Canadian Dollar weakens as traders brace for US Retail Sales data
The USD/CAD pair recovers some lost ground to around 1.4045, snapping the seven-day losing streak during the early European session on Thursday. Markets turn cautious amid heightened tensions in the Middle East and ahead of the US June Retail Sales data later on Thursday. 
  • USD/CAD rebounds to near 1.4045 in Thursday’s early European session. 
  • The US hits an Iranian oil tanker aimed at degrading its ability to target vessels in the Strait of Hormuz. 
  • BoC held the key interest rate at 2.25% at the July policy meeting on Wednesday. 

The USD/CAD pair recovers some lost ground to around 1.4045, snapping the seven-day losing streak during the early European session on Thursday. Markets turn cautious amid heightened tensions in the Middle East and ahead of the US June Retail Sales data later on Thursday. 
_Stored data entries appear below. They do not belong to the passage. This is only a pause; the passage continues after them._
Simulation summary

Compound & Space group & Method & Result \\
\hline
C17H14O3 & Cmc2_1, no. 36 & r2SCAN with spin–orbit coupling & VB spin splitting 0.00 meV; conduction-band spin splitting 0.00 meV \\
Sr3SnSe4 & P4/mmm, no. 123 & r2SCAN with spin–orbit coupling & VB spin splitting 0.00 meV; linear-in-k valence-band spin-splitting parameter 0.00 eV Å; conduction-band spin splitting 0.00 meV; conduction band spin splitting parameter α_c 0.00 eV Å \\
SiSe2 & Cmc2_1, no. 36 & r2SCAN with spin–orbit coupling & VB spin splitting 1 meV; conduction-band spin splitting 0.00 meV \\
C7H9NO & Pc & r2SCAN with spin–orbit coupling & VB spin splitting 0.00 meV; conduction-band spin splitting 0.00 meV \\
Rb5AuCl4 & I4/mmm, no. 139 & r2SCAN with spin–orbit coupling & VB spin splitting 0.00 meV; linear-in-k valence-band spin-splitting parameter 0.00 eV Å; conduction-band spin splitting 0.00 meV; conduction band spin splitting parameter α_c 0.00 eV Å \\
C32H36Br2N4 & P-1, no. 2 & r2SCAN with spin–orbit coupling & VB spin splitting 0.00 meV; linear-in-k valence-band spin-splitting parameter 0.00 eV Å; conduction-band spin splitting 0.00 meV; conduction band spin splitting parameter α_c 0.00 eV Å \\
stephanite (Ag5SbS4) & - & r2SCAN with spin–orbit coupling & VB spin splitting 40 meV; linear-in-k valence-band spin-splitting parameter 0.37 eV Å; conduction-band spin splitting 0.00 meV; conduction band spin splitting parameter α_c 0.06 eV Å \\
InAlSe3 & Cmc2_1, no. 36 & r2SCAN with spin–orbit coupling & VB spin splitting 75 meV; conduction-band spin splitting 0.00 meV; conduction band spin splitting parameter α_c 0.11 eV Å \\
C15H11NOS2 & P-1, no. 2 & r2SCAN with spin–orbit coupling & VB spin splitting 0.00 meV; linear-in-k valence-band spin-splitting parameter 0.00 eV Å; conduction-band spin splitting 0.00 meV; conduction band spin splitting parameter α_c 0.00 eV Å \\
monoclinic SrCrO4 & - & r2SCAN with spin–orbit coupling & VB spin splitting 0.00 meV; linear-in-k valence-band spin-splitting parameter 0.00 eV Å; conduction-band spin splitting 0.00 meV; conduction band spin splitting parameter α_c 0.00 eV Å \\
C21H21ClO3Sn & R3 & r2SCAN with spin–orbit coupling & VB spin splitting 0.00 meV; conduction-band spin splitting 0.00 meV \\
Rb2XeF8 & Imm2, no. 44 & r2SCAN with spin–orbit coupling & VB spin splitting 2 meV; conduction-band spin splitting 20 meV; conduction band spin splitting parameter α_c 0.16 eV Å \\
C11H8FNO & P-1 & r2SCAN with spin–orbit coupling & VB spin splitting 0.00 meV; linear-in-k valence-band spin-splitting parameter 0.00 eV Å; conduction-band spin splitting 0.00 meV; conduction band spin splitting parameter α_c 0.00 eV Å \\
Cs2Sc2TeSe3 & P3m1 & r2SCAN with spin–orbit coupling & VB spin splitting 0.00 meV; conduction-band spin splitting 0.00 meV \\
perovskite SrBiO3 & - & r2SCAN with spin–orbit coupling & VB spin splitting 0.00 meV; linear-in-k valence-band spin-splitting parameter 0.00 eV Å; conduction-band spin splitting 0.00 meV; conduction band spin splitting parameter α_c 0.00 eV Å \\
RbSr2NbO5 & Immm, no. 71 & r2SCAN with spin–orbit coupling & VB spin splitting 0.00 meV; linear-in-k valence-band spin-splitting parameter 0.00 eV Å; conduction-band spin splitting 0.00 meV; conduction band spin splitting parameter α_c 0.00 eV Å \\
Cs3HS2O8 & C2/m, no. 12 & r2SCAN with spin–orbit coupling & VB spin splitting 0.00 meV; linear-in-k valence-band spin-splitting parameter 0.00 eV Å; conduction-band spin splitting 0.00 meV; conduction band spin splitting parameter α_c 0.00 eV Å \\
KMgInP2 & C2/m, no. 12 & r2SCAN with spin–orbit coupling & VB spin splitting 0.00 meV; linear-in-k valence-band spin-splitting parameter 0.00 eV Å; conduction-band spin splitting 0.00 meV; conduction band spin splitting parameter α_c 0.00 eV Å \\
Mg4SnN4 & P-1, no. 2 & r2SCAN with spin–orbit coupling & VB spin splitting 0.00 meV; linear-in-k valence-band spin-splitting parameter 0.00 eV Å; conduction-band spin splitting 0.00 meV; conduction band spin splitting parameter α_c 0.00 eV Å \\
C9H12INO3 & P21 & r2SCAN with spin–orbit coupling & VB spin splitting 62 meV; conduction-band spin splitting 30 meV \\
Cs3KIn2Br6 & C2/m, no. 12 & r2SCAN with spin–orbit coupling & VB spin splitting 0.00 meV; linear-in-k valence-band spin-splitting parameter 0.00 eV Å; conduction-band spin splitting 0.00 meV; conduction band spin splitting parameter α_c 0.00 eV Å \\
Ba2(BO3)Cl & P-3m1, no. 164 & r2SCAN with spin–orbit coupling & VB spin splitting 0.00 meV; linear-in-k valence-band spin-splitting parameter 0.00 eV Å; conduction-band spin splitting 0.00 meV; conduction band spin splitting parameter α_c 0.00 eV Å \\
K2BiUO6 & P4/m, no. 83 & r2SCAN with spin–orbit coupling & VB spin splitting 0.00 meV; linear-in-k valence-band spin-splitting parameter 0.00 eV Å; conduction-band spin splitting 0.00 meV; conduction band spin splitting parameter α_c 0.00 eV Å \\
CsBr3 & Pnma, no. 62 & r2SCAN with spin–orbit coupling & VB spin splitting 0.00 meV; linear-in-k valence-band spin-splitting parameter 0.00 eV Å; conduction-band spin splitting 0.00 meV; conduction band spin splitting parameter α_c 0.00 eV Å \\
RbNaAs2O6 & C2/c & r2SCAN with spin–orbit coupling & VB spin splitting 0.00 meV; linear-in-k valence-band spin-splitting parameter 0.00 eV Å; conduction-band spin splitting 0.00 meV; conduction band spin splitting parameter α_c 0.00 eV Å \\
K4Tl3ScO8 & R-3m, no. 166 & r2SCAN with spin–orbit coupling & VB spin splitting 0.00 meV; linear-in-k valence-band spin-splitting parameter 0.00 eV Å; conduction-band spin splitting 0.00 meV; conduction band spin splitting parameter α_c 0.00 eV Å \\
BaSrZnSe3 & Pnma & r2SCAN with spin–orbit coupling & VB spin splitting 0.00 meV; linear-in-k valence-band spin-splitting parameter 0.00 eV Å; conduction-band spin splitting 0.00 meV; conduction band spin splitting parameter α_c 0.00 eV Å \\
KTlMgBr4 & P2_1/m, no. 11 & r2SCAN with spin–orbit coupling & VB spin splitting 0.00 meV; linear-in-k valence-band spin-splitting parameter 0.00 eV Å; conduction-band spin splitting 0.00 meV; conduction band spin splitting parameter α_c 0.00 eV Å \\
(H3O)Br·H2O & P21/c & r2SCAN with spin–orbit coupling & VB spin splitting 0.00 meV; linear-in-k valence-band spin-splitting parameter 0.00 eV Å; conduction-band spin splitting 0.00 meV; conduction band spin splitting parameter α_c 0.00 eV Å \\
TlTi2(PO4)3 & R-3c & r2SCAN with spin–orbit coupling & VB spin splitting 0.00 meV; linear-in-k valence-band spin-splitting parameter 0.00 eV Å; conduction-band spin splitting 0.00 meV; conduction band spin splitting parameter α_c 0.00 eV Å \\
SrSnF6 & R-3 & r2SCAN with spin–orbit coupling & VB spin splitting 0.00 meV; linear-in-k valence-band spin-splitting parameter 0.00 eV Å; conduction-band spin splitting 0.00 meV; conduction band spin splitting parameter α_c 0.00 eV Å \\
Hg3AsSe4I & P6_3mc, no. 186 & r2SCAN with spin–orbit coupling & VB spin splitting 0.00 meV; conduction-band spin splitting 3 meV \\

The US Central Command (CENTCOM) said that it launched another wave of strikes on Iran, with Iranian media reporting explosions on Qeshm Island, Bandar Abbas, and Chabahar. US President Donald Trump is also weighing options to expand the US military operation, per CNN. 
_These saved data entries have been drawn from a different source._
Computed values

r²SCAN+rVV10//rev-vdW-DF2 run on the reaction RhCp(CO)2* + O* → Rh(cyclo[CCHCHCHCH])(CO)2* + OH* on Rh(111) precovered with 5.1 O per nm², 1.57 nm² cell (remark: the same calculation in rev-vdW-DF2 missed its lab check on clean surfaces' barriers; the slab's lower magnetic state isn't used; the clean surface's cell may differ in width; it binds differently on the clean surface) finished: ETS(covered) − ETS(clean), both relative to the gas phase = 1.51 eV
r²SCAN+rVV10 run on Si(100)-(2×1), with one F on each dimer atom, etch step F2(g) → F (on a further Si and a further Si) + F (on the site's neighbour Si), with the surface's Si-Si parted (the first reaction of F2 near the Si-Si back bond of (*Si)2(*SiF)SiF; biaxially strained by +2%), 1.23 nm² cell finished: out-of-plane dipole change per cell with the reaction products still adsorbed (relative to the surface before reaction, positive outwards) = -0.02 e Å
RPBE on rescaled r²SCAN geometries run on Al (aluminium) (No. 225), Ti-F complex (substitutional Ti and off-center substitutional F on two Al sites), supercell of 108 sites, pair distance 3.61 Å, ideal sites 4.88 Å apart, 2 shared host neighbours, F with 3 neighbouring Al (remark: the same calculation in r2SCAN missed its lab check on indium's pairs in Cu and Ag; takes r2SCAN's k-mesh correction, which is too large for this functional; may include binding to the vacancy beside F; the interaction reaches far, so further shells and periodic images may matter; may not be converged with the k-mesh) finished: Eb (positive if bound) = 0.081 eV
ωB97M-V//ωB97X-D3(BJ) run on the gas-phase dissociative ionization e⁻ + IrCp(CO)(NCMe) → Ir(CO)(NCMe) + Cp⁺ + 2 e⁻, NCMe: acetonitrile (remark: not checked against measurements) finished: thermodynamic threshold (T = 0 K) = 11.37 eV
HSE06 on r²SCAN geometries run on a-InZnO (In:Zn = 1:5), In atom (neighbours O at 2.15, 2.16, 2.22 and 2.23 Å; nearest metal Zn at 2.93 Å; 1.97 Å from the defect) with the most spin in its sphere at an O vacancy (charge +1; the missing O was bonded to 3 In; nearest metals In at 2.0 Å, In at 2.0 Å, In at 2.2 Å, Zn at 3.2 Å and Zn at 3.2 Å) (remark: a learned potential made the glass; it may ionize in a larger cell; this form is never the stable one in HSE06) finished: spin-up minus spin-down s-electron count in the atomic PAW sphere = 0.090 electrons, atomic p spin population (PAW sphere) = 0.054 electrons, d component of the site-projected spin magnetisation (PAW sphere) = 0.006 electrons
B2GP-PLYP-D3(BJ)//ωB97X-D3(BJ) run on gaseous HfF(OH)3, name: fluorotrihydroxohafnium (remark: not checked against measurements) finished: first vertical ionization energy = 11.44 eV, IE_ad = 11.01 eV
B2GP-PLYP-D3(BJ)//ωB97X-D3(BJ) run on the gas-phase dissociative electron attachment e⁻ + ZnH(NiPr2) → Zn(NiPr2) + H⁻ (remark: not checked against measurements) finished: thermodynamic threshold (T = 0 K) = 2.91 eV
DFT (r2SCAN) run on amorphous indium gallium zinc oxide with an atomic ratio of In:Ga:Zn = 3:1:1, O atom (bonded to 2 In and 2 Ga; 3.76 Å from the defect) at an O vacancy holding one H (charge +1; as H on metal; the missing O was bonded to 1 In and 3 Zn; nearest metals In at 2.0 Å, Zn at 2.1 Å, Zn at 2.2 Å, Zn at 2.7 Å and Zn at 3.2 Å) (remark: not checked against measurements; a learned potential made the glass; without the cell's charged background, about 0.2 eV higher per unit of positive charge; with the core hole its sign may differ) finished: initial-state O 1s core-level binding energy shift relative to the O average in the defect-free film = 0.57 eV, initial-state O 1s core-level binding energy shift relative to the same atom in the defect-free structure = -0.07 eV
hybrid DFT (HSE06) run on Y-doped monoclinic HfO2 (P21/c) with Y on 12.5% of cation sites and charge-compensating vacancies on 3.12% of O sites, zero pressure, one Hf28Y4O62 SQS finished: one third of the trace of the static dielectric tensor at fixed strain = 16.8, lowest principal static κ at fixed strain = 14.8, intermediate principal component of the static permittivity tensor (clamped) = 17.1, largest principal static dielectric constant at fixed strain = 18.5
HISS run on 4H-carborundum, N_{C}–H_{i} complex, k configuration on the C sublattice, M(q = +1) = 1 μ_B, M(q = 0) = 0 μ_B (remark: one charge is never the lowest (negative U); this method missed its lab check) finished: trap level Et − Ev (1+/0) = 0.70 eV, trap depth Ec − Et (1+/0) = 2.98 eV
hybrid DFT (HSE06) run on Ge dangling bond with mixed back-bonding (two Si, one Ge) near SiO2-covered relaxed Si0.5Ge0.5(001), 0.9 Å into the Si0.5Ge0.5 from interface 1, total charge +1, reaction: Ge-H + H on an anion → bare Ge + H2 (remark: one path at one site in one model; the reactants have a lower arrangement; this method missed its lab check) finished: ΔE of the initial state vs. lone neutral DB, free H2 and one hole at E_VBM(Si0.5Ge0.5) = 0.18 eV
optB88-vdW//rev-vdW-DF2 run on the reaction CH3NH2* → CH3* + NH2* on Si-terminated ZrSi2(021) (axes c < a < b) (remark: the same calculation in rev-vdW-DF2 missed its lab check) finished: intrinsic activation energy of the surface step, from the adsorbed reactant = 1.44 eV, ETS relative to the gas-phase reactant = 0.35 eV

Meanwhile, the Iranian military said that it carried out retaliatory attacks targeting US assets in Kuwait, Bahrain and Jordan. Signs of escalating tensions in the Middle East could boost a safe-haven currency such as the US Dollar (USD) against the Canadian Dollar (CAD) in the near term. 

A softer-than-expected US Producer Price Index (PPI) suggested that US inflation is cooling, reinforcing the Federal Reserve (Fed) to keep key interest rates on hold. Traders will take more cues from US Retail sales data later in the day for further signs of whether the economy is slowing enough to keep inflation under control without tipping into a meaningful downturn.

On Wednesday, the Bank of Canada (BoC) left its benchmark overnight rate unchanged at 2.25% on Wednesday, as widely expected. The decision marked the sixth policy meeting in a row that the Canadian central bank has kept its key policy rate unchanged after an aggressive easing cycle last year.

BoC Governor Tiff Macklem said that "after stalling over the past year, economic growth looks to have resumed in Canada. While U.S. trade policy continues to be a headwind, consumers have been resilient and businesses are adapting.”

Canadian Dollar FAQs

The key factors driving the Canadian Dollar (CAD) are the level of interest rates set by the Bank of Canada (BoC), the price of Oil, Canada’s largest export, the health of its economy, inflation and the Trade Balance, which is the difference between the value of Canada’s exports versus its imports. Other factors include market sentiment – whether investors are taking on more risky assets (risk-on) or seeking safe-havens (risk-off) – with risk-on being CAD-positive. As its largest trading partner, the health of the US economy is also a key factor influencing the Canadian Dollar.

The Bank of Canada (BoC) has a significant influence on the Canadian Dollar by setting the level of interest rates that banks can lend to one another. This influences the level of interest rates for everyone. The main goal of the BoC is to maintain inflation at 1-3% by adjusting interest rates up or down. Relatively higher interest rates tend to be positive for the CAD. The Bank of Canada can also use quantitative easing and tightening to influence credit conditions, with the former CAD-negative and the latter CAD-positive.

The price of Oil is a key factor impacting the value of the Canadian Dollar. Petroleum is Canada’s biggest export, so Oil price tends to have an immediate impact on the CAD value. Generally, if Oil price rises CAD also goes up, as aggregate demand for the currency increases. The opposite is the case if the price of Oil falls. Higher Oil prices also tend to result in a greater likelihood of a positive Trade Balance, which is also supportive of the CAD.

While inflation had always traditionally been thought of as a negative factor for a currency since it lowers the value of money, the opposite has actually been the case in modern times with the relaxation of cross-border capital controls. Higher inflation tends to lead central banks to put up interest rates which attracts more capital inflows from global investors seeking a lucrative place to keep their money. This increases demand for the local currency, which in Canada’s case is the Canadian Dollar.

Macroeconomic data releases gauge the health of the economy and can have an impact on the Canadian Dollar. Indicators such as GDP, Manufacturing and Services PMIs, employment, and consumer sentiment surveys can all influence the direction of the CAD. A strong economy is good for the Canadian Dollar. Not only does it attract more foreign investment but it may encourage the Bank of Canada to put up interest rates, leading to a stronger currency. If economic data is weak, however, the CAD is likely to fall.